• _Exercise instructions_
The entries follow. Copy every line in which "defect" appears.

• _Data listing_
Mg4CdS5 in I-4, Ag on Cd's site; the study of a defect (r2SCAN+rVV10, along one configuration coordinate); acceptor-related photoluminescence bandwidth (room temperature) 0.37 eV; defect Huang-Rhys factor S 10.0
Mn5Co6Si in Immm; the study of a magnetic slab (r2SCAN); increase in the most magnetic element's local moment at the surface 0.55 μB
Nb4KrF22 in P-1; r2SCAN+rVV10; E_f -2.99 eV per atom
LaCo₂B₂ in I4/mmm; r2SCAN+rVV10; computed band gap 0.00 eV [observed: band gap = 0 eV (metallic, no gap)]
Mg₃V₂O₈ in Cmce; r2SCAN; density 3.52 g/cc; decomposition energy ΔE_d (compound minus competing phases) -28 meV/atom; cohesive energy 5.70 eV per atom [observed: density = 3.473 g/cm³ (orthorhombic, calculated from unit cell, X-ray)]
AlSeI in Pnma, aluminum-site beryllium; the study of a defect (r2SCAN+rVV10, against HSE06's band edges, with one trapped carrier's self-interaction removed); defect formation energy at mid-gap under the most favorable growth conditions 0.79 eV; acceptor-related emission peak energy 1.30 eV
La₃Sc₂Hf₅N₁₀(100) slab in C2/m; r2SCAN; surface energy 0.99 J m⁻²
BaAc₂GeSe₂ in P6₃/mmc; r2SCAN+rVV10; density 6.58 g/cc; cohesive energy 5.00 eV per atom
Fe₂GaV₃O₁₂ in P1̄; r2SCAN+U; B_0 98 GPa
Ni9IrPt2 in C2/m; r2SCAN; maximum atomic magnetic moment μ_max 0.90 μB; spontaneous magnetization 0.73 T; abs(P(E_F)) 69 %; energy of the lowest non-ferromagnetic order relative to the ferromagnetic state 53 meV per magnetic atom
K₄Mo₁₄N₂₁ in P6̄; r2SCAN; net spin moment 0.00 μ_B/atom
NiHfO₃ in R3̄; r2SCAN+U; maximum atomic magnetic moment μ_max 1.72 μB; spontaneous magnetization 0.00 T; energy of the lowest non-ferromagnetic order relative to the ferromagnetic state -2 meV per magnetic atom
SmCoGe₂ in Cmcm; r2SCAN; density 8.17 g/cc
Ti2Ir in I4/mmm, (103) surface; r2SCAN; work function Φ 4.51 eV
BeAl₆As₄Se₄ in F4̄3m; r2SCAN+rVV10; net spin moment 0.00 μ_B/atom
MnSn2O5 in Cc, (11-1) surface; r2SCAN (remark: may be polar); surface energy 1.32 J m⁻²
Sc₂CoGe₆(001) slab in Cmce; PET-MAD; non-dissociative CH₄ adsorption energy for structures optimised and evaluated with a machine-learning interatomic potential -0.15 eV
KBaScMoO₆ in P6₃mc; r2SCAN; density 4.75 g/cc; decomposition energy ΔE_d (compound minus competing phases) 109 meV/atom; cohesive energy 5.76 eV per atom
InBN₂(102) slab in I4̄2d; r2SCAN; surface energy 1.29 J m⁻²
Gd3Co in Pnma; r2SCAN (remark: the magnetic order is undecided); net spin moment 0.00 μ_B/atom
PdTeSe in P3m1; r2SCAN+rVV10; exfoliation energy per unit area 40.7 meV/Å^2; non-dispersion part of the exfoliation energy 19.6 meV/Å^2
CuAu2O4 in I41/a; r2SCAN+U+rVV10; maximum atomic magnetic moment μ_max 0.67 μB; spontaneous magnetization 0.14 T; energy of the lowest non-ferromagnetic order relative to the ferromagnetic state 1 meV per magnetic atom
fluorite CeO₂; r2SCAN; single-particle level of the hole polaron measured from the VBM 0.77 eV; E_ST(h⁺) 0.09 eV
LiAg3W2O8 in Pnnm; r2SCAN+U; B_0 77 GPa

• _Written answer_
Mg4CdS5 in I-4, Ag on Cd's site; the study of a defect (r2SCAN+rVV10, along one configuration coordinate); acceptor-related photoluminescence bandwidth (room temperature) 0.37 eV; defect Huang-Rhys factor S 10.0
AlSeI in Pnma, aluminum-site beryllium; the study of a defect (r2SCAN+rVV10, against HSE06's band edges, with one trapped carrier's self-interaction removed); defect formation energy at mid-gap under the most favorable growth conditions 0.79 eV; acceptor-related emission peak energy 1.30 eV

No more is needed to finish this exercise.